Here is my snippet for both of them
from google.colab.patches import cv2_imshow
import cv2
pt = '/content/content/DATA/testing_data/1/126056495_AO_BIZ-0000320943-Process_IP_Cheque_page-0001.jpg' #@param
img = cv2.imread(pt)
cv2_imshow(img)
and here is the other one
import matplotlib.image as mpimg
pt = '/content/content/DATA/testing_data/1/126056495_AO_BIZ-0000320943-Process_IP_Cheque_page-0001.jpg'
image = mpimg.imread(pt)
plt.imshow(image)
Now, the image in second case is inverted and image on my system is upright
What I am mostly afraid of is, if my ML model is consuming inverted image, that is probably messing with my accuracy. What could possibly be the reason to It and how do I fix it
(ps: I cannot share the pictures unfortunately, as they are confidential ) (Run on google colab) All the help is appreciated
Your picture is upside-down when you use one method for reading, and upright when you use the other method?

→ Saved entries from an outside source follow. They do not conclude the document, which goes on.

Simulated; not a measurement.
{"formula": "La3Al5O12", "space_group": "Ia-3d", "property": "lattice thermal conductivity", "of": {"temperature_K": 600}, "method": {"name": "the phonons' Boltzmann equation with three-phonon, four-phonon and isotope scattering, and wave-like tunnelling between branches, on forces from r²SCAN", "program": "The DFT code, phono3py 4.13 and FourPhonon 1.3, with our own scripts for the force constants", "known_error": "In our test of r²SCAN near 300 K on 44 crystals that are bonded in three dimensions, it lay typically 13% above single crystals' measured values and 50% above polycrystals', and one in ten was off by a factor of 2."}, "notes": ["The crystal is taken as perfectly ordered, and any mixing of its elements on one kind of site, as in a solid solution, would usually lower the conductivity, and greatly if their masses differ widely.", "The conductivity is a mean over directions, for the perfect lattice as it is at 0 K, whether or not that survives to this temperature.", "The force constants were fitted to the forces in 18 randomly displaced supercells, with Born charges found by perturbation theory with r²SCAN.", "The strongest bonds set the cubic forces' share, which says little of a loosely held atom.", "The carriers' medians are weighted by the heat that each mode carries, and that of the free path needn't be the product of the other two. These medians follow whichever modes still carry the heat, so more scattering can raise them.", "Branches are counted from the lowest at each wavevector.", "The phonons' mesh has 125 wavevectors, and a listed mode's share of the heat is that of all its equivalent wavevectors together. The modes nearest Γ also stand for the longer waves that the mesh misses, so their shares, and those of the lowest frequencies, depend on the mesh.", "Tunnelling between branches is in the conductivity, and is left out of the shares of the heat and of the medians.", "The grains' walls are taken to scatter every phonon.", "Wavevectors q are in the reciprocal axes of the conventional cell.", "The remaining notes are on the crystal's structure and ground state.", "The gap in r²SCAN is typically 20 to 30% too narrow, by our tests."], "values": {"conductivity_W_per_m_K": 4.2, "isotopically_pure_conductivity_W_per_m_K": 4.2, "conductivity_in_100_nm_grains_W_per_m_K": 2.8, "frequency_below_which_heat_is_carried_in_100_nm_grains_cm-1": {"50%": 58, "90%": 294}, "percent_of_heat_by_the_lowest_three_branches_in_100_nm_grains": 67, "lattice_thermal_diffusivity_mm2_per_s": 1.3, "isochoric_heat_capacity_MJ_per_m3_K": 3.17, "heat_carriers": {"median_free_path_nm": 75, "median_speed_km_per_s": 3.8, "median_lifetime_ps": 14, "percent_of_heat_capacity_that_carries_half_the_heat": 0.18}, "frequency_below_which_heat_is_carried_cm-1": {"50%": 55, "90%": 160}, "percent_of_heat_by_frequency_cm-1": {"0 to 50": 38, "50 to 100": 45, "100 to 150": 5, "150 to 200": 4, "200 to 250": 1, "250 to 300": 2, "300 to 350": 1, "over 350": 4}, "percent_of_heat_by_branch": {"1": 38, "2": 21, "3": 23, "4": 1, "5": 0, "6": 0, "7 to 240": 18}, "modes_that_carry_the_most_heat": [{"branch": 1, "at": "q = (1/5, 1/5, 0)", "equivalent_wavevectors": 12, "frequency_cm-1": 31, "speed_km_per_s": 3.9, "lifetime_ps": 57, "percent_of_heat": 22.1}, {"branch": 3, "at": "q = (1/5, 1/5, 0)", "equivalent_wavevectors": 12, "frequency_cm-1": 56, "speed_km_per_s": 7.0, "lifetime_ps": 16, "percent_of_heat": 19.4}, {"branch": 2, "at": "q = (1/5, 1/5, 0)", "equivalent_wavevectors": 12, "frequency_cm-1": 33, "speed_km_per_s": 4.3, "lifetime_ps": 18, "percent_of_heat": 8.3}, {"branch": 1, "at": "q = (2/5, 1/5, 1/5)", "equivalent_wavevectors": 24, "frequency_cm-1": 53, "speed_km_per_s": 3.6, "lifetime_ps": 11, "percent_of_heat": 5.4}, {"branch": 2, "at": "q = (2/5, 1/5, 1/5)", "equivalent_wavevectors": 24, "frequency_cm-1": 55, "speed_km_per_s": 3.7, "lifetime_ps": 8.8, "percent_of_heat": 4.5}, {"branch": 2, "at": "q = (2/5, 0, 0)", "equivalent_wavevectors": 6, "frequency_cm-1": 43, "speed_km_per_s": 3.7, "lifetime_ps": 27, "percent_of_heat": 3.9}, {"branch": 1, "at": "q = (2/5, 0, 0)", "equivalent_wavevectors": 6, "frequency_cm-1": 43, "speed_km_per_s": 3.7, "lifetime_ps": 27, "percent_of_heat": 3.9}, {"branch": 1, "at": "q = (3/5, 1/5, 0)", "equivalent_wavevectors": 24, "frequency_cm-1": 64, "speed_km_per_s": 3.0, "lifetime_ps": 10, "percent_of_heat": 3.1}], "heat_capacity_weighted_anharmonic_linewidth_percent_of_frequency": 3.2, "cubic_forces_at_classical_thermal_displacements_percent_of_harmonic": 19, "four_phonon_percent_of_heat_carrying_phonons_scattering": 6, "tunnelling_percent_of_conductivity": 28}, "structure": {"cell": {"a": 12.4}, "sites": [["La", "24c", 0.125, 0, 0.25], ["Al", "16a", 0, 0, 0], ["Al", "24d", 0.375, 0, 0.25], ["O", "96h", 0.0343, 0.0447, 0.6471]], "relaxed_in": "r²SCAN", "starting_structure": "a calculated one from the Materials Project"}, "ground_state": {"method": "r²SCAN", "program": "dft", "energy_above_hull_meV_per_atom": 70, "magnetic_order": "none"}, "notes_on_the_results": {"notes": ["The conductivity would be 5% higher without four-phonon scattering, and unchanged in the relaxation-time approximation.", "Our own correction for the longest sound waves, which phono3py's mesh samples poorly, gives 17% of the conductivity.", "Tunnelling isn't calculated again for the mean values without four-phonon scattering, with one isotope of each element and in grains, but is held at 1.2 W/(m K).", "By the fitted force constants, the lowest optical mode at Γ is 91 cm⁻¹, with 90% of its kinetic energy on La; and the lowest mode of the waves that double the cell, at N, is 70 cm⁻¹, moving the atoms mostly across the wavevector, with 73% of its kinetic energy on La, 16% on O and 11% on Al.", "A separate calculation of its harmonic spectrum, by frozen waves, found no imaginary mode at its own wavevectors."]}, "run_times": {"this_property": ["Drawing of randomly displaced supercells: 6 s on 4 vCPUs (AMD EPYC).", "r²SCAN single point, 22 runs: from 36 s (320 atoms, 1 k-point) to 2.2 min (400 atoms, 2 k-points) on 16 vCPUs, summing to 25 min.", "r²SCAN DFPT permittivity and Born charges with their ground state (80 atoms, 3×3×3 k-mesh, further k-points of its own for the field's response): 72 s on 16 vCPUs (AMD EPYC).", "phono3py and FourPhonon, phonon Boltzmann transport with three-phonon scattering and randomly sampled four-phonon processes, after a fit of force constants to given forces (80 atoms, 125 three-phonon q-points): 16 min on 16 vCPUs (AMD EPYC).", "Together these used 11 vCPU-hours."]}}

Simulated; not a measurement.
{"formula": "Al11O15N", "space_group": "P1", "property": "vacancy", "of": {"defect": "Al vacancy", "site": ["Al", "1a", 0.7596, 0.7499, 0.738], "charge": 0}, "method": {"name": "r²SCAN supercell, relaxed in a fixed cell", "program": "dft", "known_error": "In 25 pure metals the vacancy's energy was 0.3 eV from the measured one on average and up to 1.1 eV off, and five vacancies other than O's in compounds with a gap were 0.2 to 1.1 eV too low; no alloy or metallic compound was checked, and of magnetic compounds only two oxides, whose O vacancies were 0.3 and 0.9 eV too high."}, "notes": ["It is in a supercell of 108 atoms that repeats every 11.1 Å.", "In the compound the chemical potential of Al is at most its element's, and wherever it is lower, the vacancy costs less by as much.", "Only the neutral defect was calculated, though in a crystal with a gap a charged one may cost less.", "An element's sites are numbered in the order in which the structure lists them.", "The remaining notes are on the crystal's structure and ground state.", "The gap in r²SCAN is typically 20 to 30% too narrow, by our tests."], "caution": "Some of these results are doubtful; see the notes after them.", "values": {"formation_energy_with_its_atom_put_in_its_element_eV": 9.05, "the_same_with_no_atom_moved_eV": 12.09, "element_as": "fcc Al (space group Fm-3m)", "change_of_net_moment_muB": 1.0}, "structure": {"cell": {"a": 5.58, "b": 5.642, "c": 7.872, "alpha": 89.85, "beta": 88.84, "gamma": 89.77}, "sites": [["Al", "1a", 0, 0, 0], ["Al", "1a", 0.0009, 0.4875, 0.0002], ["Al", "1a", 0.0145, 0.2455, 0.6168], ["Al", "1a", 0.0311, 0.7396, 0.3555], ["Al", "1a", 0.2668, 0.2421, 0.2382], ["Al", "1a", 0.2721, 0.7498, 0.7372], ["Al", "1a", 0.5007, 0.745, 0.1191], ["Al", "1a", 0.5196, 0.236, 0.8568], ["Al", "1a", 0.5343, 0.002, 0.4844], ["Al", "1a", 0.5328, 0.4884, 0.4743], ["Al", "1a", 0.7596, 0.7499, 0.738], ["O", "1a", 0.0163, 0.9745, 0.7453], ["O", "1a", 0.0171, 0.5157, 0.7461], ["O", "1a", 0.035, 0.4869, 0.2278], ["O", "1a", 0.0365, 0.9951, 0.2283], ["O", "1a", 0.242, 0.7405, 0.978], ["O", "1a", 0.2484, 0.2436, 0.9927], ["O", "1a", 0.2812, 0.2465, 0.4818], ["O", "1a", 0.283, 0.7342, 0.4968], ["O", "1a", 0.497, 0.4889, 0.245], ["O", "1a", 0.4975, 0.9958, 0.2508], ["O", "1a", 0.5161, 0.5079, 0.7297], ["O", "1a", 0.7531, 0.2488, 0.4987], ["O", "1a", 0.7619, 0.7383, 0.4896], ["O", "1a", 0.7754, 0.7425, 0.9853], ["O", "1a", 0.7877, 0.2458, 0.972], ["N", "1a", 0.5149, 0.9737, 0.727]], "relaxed_in": "r²SCAN", "starting_structure": "a calculated one from the Materials Project"}, "ground_state": {"method": "r²SCAN", "program": "dft", "energy_above_hull_meV_per_atom": 53, "magnetic_order": "none"}, "notes_on_the_results": {"notes": ["Of the sites that DFT relaxed, the cheapest is Al11.", "Relaxing moves the nearest atoms: 1 N by 0.17 Å outwards; 5 O by 0.18 Å outwards on average.", "Some of its spins oppose each other, with up to 0.6 μB on one atom. The crystal's gap in r²SCAN is 5.05 eV, and the vacancy leaves 1.0 empty states in it, about 0.8 eV above the valence band, and 1.0 empty states in it, about 1.1 eV above the valence band, and 1.0 empty states in it, about 2.3 eV above the valence band.", "Many real oxides, nitrides and halides trap a hole on one or two anions beside a cation's vacancy, and a functional without exact exchange tends to spread it. So such a vacancy's empty levels may lie much deeper in the gap, and nothing here shows that it is a shallow acceptor.", "A learned potential (PET-OMat) gave DFT its first guesses, and found no other low minimum by pushing the atoms around this vacancy. Eight further starting structures for DFT, on one of the sites, had a new bond between two of the vacancy's anions, or one anion moved into the empty site. Those gave no clearly lower form. Also relaxed: Al11 from a starting structure with an anion in the empty site, 0.59 eV higher (its largest move is N's 0.81 Å and its shortest new contact is N–O at 1.43 Å); Al6, 1.18 eV higher (its largest move is N's 0.55 Å and its shortest new contact is N–O at 1.65 Å); Al11 from a starting structure with bonded anions, 2.16 eV higher (its largest move is O's 1.22 Å and its shortest new contact is N–O at 1.39 Å); Al11 from a starting structure with an anion in the empty site, 2.28 eV higher. Further sites were relaxed only with that potential, which puts Al9, Al10, Al3 and 6 more higher, though it can misrank them."]}, "run_times": {"this_property": ["The learned potential PET-OMat, relaxations of a supercell with a vacancy (107 atoms, 11 defect positions): 1.9 min on 16 vCPUs (AMD EPYC).", "r²SCAN relaxation in a fixed cell, 23 runs (8 k-points): from 31 s (108 atoms, 5 steps) to 2.5 min (107 atoms, spin-polarised, 10 steps) on 16 vCPUs, summing to 30 min.", "r²SCAN single point, 21 runs: from 15 s (27 atoms, 108 k-points) to 99 s (107 atoms, 3×3×3 k-mesh, spin-polarised) on 16 vCPUs, summing to 16 min.", "r²SCAN single point (27 atoms, 32 k-points): 14 s on 4 vCPUs (AMD EPYC).", "Together these used 13 vCPU-hours.", "Its runs, timed or not, include those on the perfect crystal, but not any shared ones behind its element's energy."]}}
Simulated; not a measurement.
{"series": "A molecule breaks one of a surface atom's bonds (the proton's relay: none; the surface: β-Si₃N₄(0001) with 6.0 NH₂ and 6.0 NH per nm²; the site: 1; the bond: to NH₂; the atom's end groups: (NH₂); the atom's bonds to the solid: 3; the reacting element: Ge)", "what_changes": "the etchant", "about": "These values are gathered from the members' own records, and the series may have further members that aren't given here. A pair of members is compared in the methods that have both. The methods disagree on it if two put it in opposite orders, each by more than any stated margin, and it's otherwise too close to tell if one is within that margin. Signs are counted likewise. A percentage is null where the mean size is within the margin. Agreement between methods doesn't show that they're right.", "quantities": [{"quantity": "the reaction energy, in eV", "methods_and_checks": ["Plane-wave PAW DFT on slabs in VASP 6.6.1, with no zero-point terms. A learned potential proposed the structures, r²SCAN+rVV10 converged them, and any other method is a single point on those. Where 19 saddles from the same search were set against experiments, mostly for small molecules on silicon and metals, r²SCAN+rVV10's energy from the gas was off by 0.38 eV on average (76% of their mean size), and too low in 18. Against seven measured activation energies of eliminations from silanes, halodisilanes and germanes in the gas, r²SCAN+rVV10 with zero-point terms was off by 0.18 eV on average (8%), and missed our mark on the changes between like reactions (0.28 eV off, or about 100% of their mean size). On those molecules ωB97M-V (7%) and CCSD(T) (5%) met our marks. The highest step of one atom's removal didn't predict the measured activation energies of eight whole etches of Si and SiO₂, and missed our mark. Four of those, all by halogens or their atoms, had a stage for which no path to a stable product was found, and the other four were off by 1.0 eV on average (about 80%). These checks, and any counts of repeated searches, are from calculations in our DFT code, another code. The quickest 15 of 28 steps that were searched afresh in both codes had the same outcomes, and their r²SCAN+rVV10 barriers and other energies differed by a mean 0.012 eV (about 1%), and at most 0.04 eV. The other 13 are pending. RPBE has no dispersion term, so can put a state that dispersion binds, as it does a large adsorbed molecule, far too high. The methods' agreement is therefore also counted without it. A value “on a cluster” is a hybrid's on the slab, corrected to the named method on a cluster that is cut from it, and so isn't independent of that hybrid's."], "members": [{"member": "HCl", "note": "Its own record lists a doubt.", "r²SCAN+rVV10": -0.67, "CCSD(T) on a cluster": -0.6, "HSE06-D3(BJ)": -0.69, "rev-vdW-DF2": -0.65, "RPBE": -0.69, "ωB97M-V on a cluster": -0.65}, {"member": "HF", "note": "Its own record lists a doubt.", "r²SCAN+rVV10": -0.65, "CCSD(T) on a cluster": -0.52, "HSE06-D3(BJ)": -0.53, "rev-vdW-DF2": -0.59, "RPBE": -0.8, "ωB97M-V on a cluster": -0.57}], "agreement": {"margin": 0.03, "all methods but CCSD(T) on a cluster and RPBE and ωB97M-V on a cluster": {"on_each_member's_sign": {"agree": 2, "disagree": 0}, "on_each_pair's_order": {"agree": 0, "disagree": 0, "too_close_to_tell": 1}}, "all methods": {"on_each_member's_sign": {"agree": 2, "disagree": 0}, "on_each_pair's_order": {"agree": 0, "disagree": 1}}, "HSE06-D3(BJ) against r²SCAN+rVV10": {"on_each_member's_sign": {"agree": 2, "disagree": 0}, "on_each_pair's_order": {"agree": 0, "disagree": 0, "too_close_to_tell": 1}, "mean_difference": 0.05, "mean_absolute_difference_as_percent_of_the_mean_size": 10.6, "mean_absolute_difference_in_changes_between_members_as_percent_of_their_mean_size": null}, "rev-vdW-DF2 against r²SCAN+rVV10": {"on_each_member's_sign": {"agree": 2, "disagree": 0}, "on_each_pair's_order": {"agree": 0, "disagree": 0, "too_close_to_tell": 1}, "mean_difference": 0.04, "mean_absolute_difference_as_percent_of_the_mean_size": 6.1, "mean_absolute_difference_in_changes_between_members_as_percent_of_their_mean_size": null}, "CCSD(T) on a cluster against r²SCAN+rVV10": {"on_each_member's_sign": {"agree": 2, "disagree": 0}, "on_each_pair's_order": {"agree": 0, "disagree": 0, "too_close_to_tell": 1}, "mean_difference": 0.1, "mean_absolute_difference_as_percent_of_the_mean_size": 15.2, "mean_absolute_difference_in_changes_between_members_as_percent_of_their_mean_size": null}, "RPBE against r²SCAN+rVV10": {"on_each_member's_sign": {"agree": 2, "disagree": 0}, "on_each_pair's_order": {"agree": 0, "disagree": 0, "too_close_to_tell": 1}, "mean_difference": -0.085, "mean_absolute_difference_as_percent_of_the_mean_size": 12.9, "mean_absolute_difference_in_changes_between_members_as_percent_of_their_mean_size": null}, "ωB97M-V on a cluster against r²SCAN+rVV10": {"on_each_member's_sign": {"agree": 2, "disagree": 0}, "on_each_pair's_order": {"agree": 0, "disagree": 0, "too_close_to_tell": 1}, "mean_difference": 0.05, "mean_absolute_difference_as_percent_of_the_mean_size": 7.6, "mean_absolute_difference_in_changes_between_members_as_percent_of_their_mean_size": null}}}]}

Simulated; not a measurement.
{"formula": "Na4PaPu3S8", "space_group": "R-3m", "property": "electric field gradients and quadrupole couplings", "method": {"name": "r²SCAN", "program": "dft", "known_error": "In our tests on 74 crystals, none a known magnet or with a U, 83 quadrupole couplings lay typically 10% from the measured ones, but small ones can be far off, and in four salts with nearly degenerate d orbitals Fe's Mössbauer splittings were mostly 1.6 to 3 times too large."}, "notes": ["The gradients are for atoms at rest. Vzz is the tensor's principal value of largest size. A coupling is the size of eQVzz/h, for the isotope's tabulated quadrupole moment Q (Stone, IAEA, INDC(NDS)-0833, 2021). A site's number counts its element's sites in the structure's order.", "Spin–orbit coupling is left out, which can move the gradients at and beside Pa and Pu. In our tests it moved some heavy elements' by next to nothing, and Bi's in Bi₂Se₃ by over half.", "The gradients are those of the magnetic state, whose order, uneven filling of the orbitals or slight distortion can give a site a gradient or an asymmetry that the structure's symmetry forbids. Where it makes a site's atoms differ, the largest is given. An NQR line leaves out the hyperfine field of that order, which would split it.", "The remaining notes are on the crystal's structure and ground state.", "Few compounds of Pa have been made, so a missing competing phase is likelier than usual.", "A partly filled 5f shell has several states in r²SCAN, and a calculation can end in one that is up to 0.1 eV per atom above the lowest, with another gap and another ranking of the magnetic orders.", "The ground state's moments on protactinium and plutonium are the spins alone, without the orbital moments that spin–orbit coupling brings. The real moments on protactinium and plutonium, and their order, may be quite different, or they may vanish.", "r²SCAN can give a metal moments that are too large, or that the real one lacks, and can choose the wrong order."], "caution": "Some of these results are doubtful; see the notes after them.", "structure": {"cell": {"a": 8.189, "c": 19.787}, "sites": [["Na", "3a", 0, 0, 0], ["Na", "9e", 0.5, 0, 0], ["Pa", "3b", 0, 0, 0.5], ["Pu", "9d", 0.5, 0, 0.5], ["S", "6c", 0, 0, 0.2443], ["S", "18h", 0.1624, 0.8376, 0.5771]], "relaxed_in": "r²SCAN", "starting_structure": "a calculated one from the Alexandria database"}, "values": {"sites": {"Na1": {"Vzz_1e21_V_per_m2": -0.03}, "Na2": {"Vzz_1e21_V_per_m2": 0.16, "asymmetry": 0.5, "Vzz_axis": "at right angles to c", "isotope": "23Na", "quadrupole_coupling_size_MHz": 0.39, "highest_NQR_line_MHz": 0.203}, "Pa": {"Vzz_1e21_V_per_m2": null}, "Pu": {"Vzz_1e21_V_per_m2": null}, "S1": {"Vzz_1e21_V_per_m2": 0.04}, "S2": {"Vzz_1e21_V_per_m2": 0.17, "asymmetry": 0.33, "isotope": "33S", "quadrupole_coupling_size_MHz": 0.289, "highest_NQR_line_MHz": 0.147}}}, "ground_state": {"method": "r²SCAN", "program": "dft", "energy_above_hull_meV_per_atom": 3, "magnetic_order": "ferromagnetic", "kind_of_order_is_decided_in_this_method": false}, "notes_on_the_results": {"notes": ["In 10²¹ V/m², Vzz comes out as +8.11 (asymmetry 0.00) at Pa and +14.1 (asymmetry 0.18) at Pu. That isn't given as a value, since the f shell may be partly filled, and this calculation can't be relied on for which of its orbitals are filled.", "At S1 and S2, a coarser mesh of k-points may change the gradient by up to a quarter, or by 0.04 × 10²¹ V/m² where it is small.", "At Na1 the asymmetry comes out as 0.00, with Vzz along c, and 23Na's coupling and highest NQR line as 0.088 and 0.044 MHz. Only Vzz is given as a value, and it shows only that the gradient is near zero, since in a metal so small a one may be mostly the k-mesh's noise.", "At S1 the asymmetry comes out as 0.00, and 33S's coupling and highest NQR line as 0.061 and 0.031 MHz. Only Vzz is given as a value, and it shows only that the gradient is near zero, since in a metal so small a one may be mostly the k-mesh's noise.", "The remaining notes are on the crystal's structure and ground state.", "The magnetic order is undecided, since the lowest states are too close to rank with confidence.", "The ground state's Fermi level lies less than 0.1 eV above a gap of about 0.3 eV, with 1 electron between them for every 16 atoms. r²SCAN puts the filled 5f levels of protactinium and plutonium too high and the empty ones too low, which can close a gap, and then makes its magnetic order unreliable."]}, "run_times": {"this_property": ["r²SCAN single point with electric field gradients, 2 runs (16 atoms, spin-polarised): 1.7 min (6×6×6 k-mesh) and 2.6 min (8×8×8 k-mesh) on 16 vCPUs (Intel Xeon)."]}}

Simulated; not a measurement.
{"formula": "Nd3MoO7", "space_group": "P2_12_12_1", "property": "electric field gradients and quadrupole couplings", "method": {"name": "r²SCAN+U (U = 2.7 eV on Mo)", "program": "our DFT code", "known_error": "In our tests on 74 crystals, none a known magnet or with a U, 83 quadrupole couplings lay typically 10% from the measured ones, but small ones can be far off, and in four salts with nearly degenerate d orbitals Fe's Mössbauer splittings were mostly 1.6 to 3 times too large."}, "notes": ["The gradients are for atoms at rest. Vzz is the tensor's principal value of largest size. A coupling is the size of eQVzz/h, for the isotope's tabulated quadrupole moment Q (Stone, IAEA, INDC(NDS)-0833, 2021). A site's number counts its element's sites in the structure's order.", "The gradients are those of the magnetic state, whose order, uneven filling of the orbitals or slight distortion can give a site a gradient or an asymmetry that the structure's symmetry forbids. Where it makes a site's atoms differ, the largest is given. An NQR line leaves out the hyperfine field of that order, which would split it.", "Any hyperfine field from the 4f moments of Nd is left out.", "The remaining notes are on the crystal's structure and ground state.", "Nd is calculated as trivalent, with its 4f electrons held in the core, so their moment and levels are left out. Its PAW file is pslibrary's, regenerated with an added f projector that was set by agreement with VASP.", "The gap in r²SCAN+U may be too narrow, but a U on Mo or W can also open a gap in a crystal that is really a metal.", "r²SCAN+U can choose the wrong magnetic order, or give one to a crystal that really has none.", "A U can give moments to a compound with one d electron that really has none, as it does the metal SrVO₃, and VO₂, whose ions really pair."], "caution": "Some of these results are doubtful; see the notes after them.", "structure": {"cell": {"a": 7.596, "b": 7.631, "c": 10.868}, "sites": [["Nd", "4a", 0.0047, 0.0414, 0.2838], ["Nd", "4a", 0.0037, 0.5559, 0.7703], ["Nd", "4a", 0.237, 0.2096, 0.0048], ["Mo", "4a", 0.2497, 0.2541, 0.4996], ["O", "4a", 0.001, 0.2876, 0.8676], ["O", "4a", 0.005, 0.6656, 0.9938], ["O", "4a", 0.0153, 0.7555, 0.3673], ["O", "4a", 0.196, 0.3752, 0.3572], ["O", "4a", 0.2157, 0.4392, 0.6229], ["O", "4a", 0.2135, 0.9273, 0.1226], ["O", "4a", 0.2106, 0.9604, 0.8778]], "relaxed_in": "r²SCAN+U (U = 2.7 eV on Mo)", "starting_structure": "a calculated one from the Materials Project"}, "values": {"sites": {"Nd1": {"Vzz_1e21_V_per_m2": null}, "Nd2": {"Vzz_1e21_V_per_m2": null}, "Nd3": {"Vzz_1e21_V_per_m2": null}, "Mo": {"Vzz_1e21_V_per_m2": -3.61, "asymmetry": 0.45, "isotope": "95Mo", "quadrupole_coupling_size_MHz": 1.92, "highest_NQR_line_MHz": 0.556}, "O1": {"Vzz_1e21_V_per_m2": 2.1, "asymmetry": 0.71, "Vzz_axis": "at 84° to its shortest bond (to Nd)", "isotope": "17O", "quadrupole_coupling_size_MHz": 1.3, "highest_NQR_line_MHz": 0.362}, "O2": {"Vzz_1e21_V_per_m2": -4.16, "asymmetry": 0.78, "Vzz_axis": "at 75° to its shortest bond (to Mo)", "isotope": "17O", "quadrupole_coupling_size_MHz": 2.58, "highest_NQR_line_MHz": 0.707}, "O3": {"Vzz_1e21_V_per_m2": 1.2, "asymmetry": 0.89, "Vzz_axis": "at 81° to its shortest bond (to Nd)", "isotope": "17O", "quadrupole_coupling_size_MHz": 0.746, "highest_NQR_line_MHz": 0.201}, "O4": {"Vzz_1e21_V_per_m2": -2.28, "asymmetry": 0.65, "Vzz_axis": "at 46° to its shortest bond (to Mo)", "isotope": "17O", "quadrupole_coupling_size_MHz": 1.41, "highest_NQR_line_MHz": 0.396}, "O5": {"Vzz_1e21_V_per_m2": -3.97, "asymmetry": 0.56, "Vzz_axis": "at 87° to its shortest bond (to Mo)", "isotope": "17O", "quadrupole_coupling_size_MHz": 2.46, "highest_NQR_line_MHz": 0.699}, "O6": {"Vzz_1e21_V_per_m2": 1.05, "asymmetry": 0.47, "Vzz_axis": "at 29° to its shortest bond (to Mo)", "isotope": "17O", "quadrupole_coupling_size_MHz": 0.653, "highest_NQR_line_MHz": 0.188}, "O7": {"Vzz_1e21_V_per_m2": 3.28, "asymmetry": 0.4, "Vzz_axis": "towards a neighbouring Mo", "isotope": "17O", "quadrupole_coupling_size_MHz": 2.03, "highest_NQR_line_MHz": 0.591}}}, "ground_state": {"method": "r²SCAN+U", "program": "our DFT code", "energy_above_hull_meV_per_atom": 0, "magnetic_order_without_4f_moments": "antiferromagnetic"}, "notes_on_the_results": {"notes": ["In 10²¹ V/m², Vzz comes out as +15.9 (asymmetry 0.91) at Nd1, −20.1 (asymmetry 0.33) at Nd2 and +20.9 (asymmetry 0.70) at Nd3. That isn't given as a value, since the 4f electrons are frozen as a round shell, which leaves out their own gradient.", "By Löwdin's projections, O2's p orbital along the axis of Vzz holds 1.74 electrons, and the two across it 1.62 each on average; O5's p orbital along the axis of Vzz holds 1.71 electrons, and the two across it 1.63 each on average; O7's p orbital along the axis of Vzz holds 1.62 electrons, and the two across it 1.69 each on average. These counts move charge from anions to cations, so they compare only between sites with like neighbours, and to about 0.03 electron. In our tests an imbalance of under 0.2 electron followed the gradient poorly.", "Where the asymmetry is near 1, Vzz's sign and axis say little.", "The remaining notes are on the crystal's structure and ground state.", "The electrons with a U may settle in several states, and this is the lowest that a search found in this cell."]}, "run_times": {"this_property": ["Our DFT code, r²SCAN+U single point with electric field gradients (44 atoms, 72 k-points, spin-polarised): 3.8 min on 16 vCPUs (AMD EPYC).", "Our DFT code, r²SCAN+U single point (44 atoms, 72 k-points, spin-polarised): 3.5 min on 16 vCPUs (AMD EPYC).", "Together these used 2.0 vCPU-hours."]}}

You use two different methods to read the image file:
cv.imread()
mpimg.imread()
They behave differently. OpenCV's imread()
respects file metadata and rotates the image as instructed. Mediapipe's function does not.
Solution: Stick to OpenCV's imread()
. Don't use Mediapipe's function.
The issue is not with matplotlib . When plt.imshow()
is called, it presents the image with an origin in the top left corner, ie the Y-axis grows downward. That corresponds to how cv.imshow()
behaves.
If your plot does have an Y-axis growing upwards, causing the image to stand upside-down, then you must have set this plot up in specific ways that aren't presented in your question.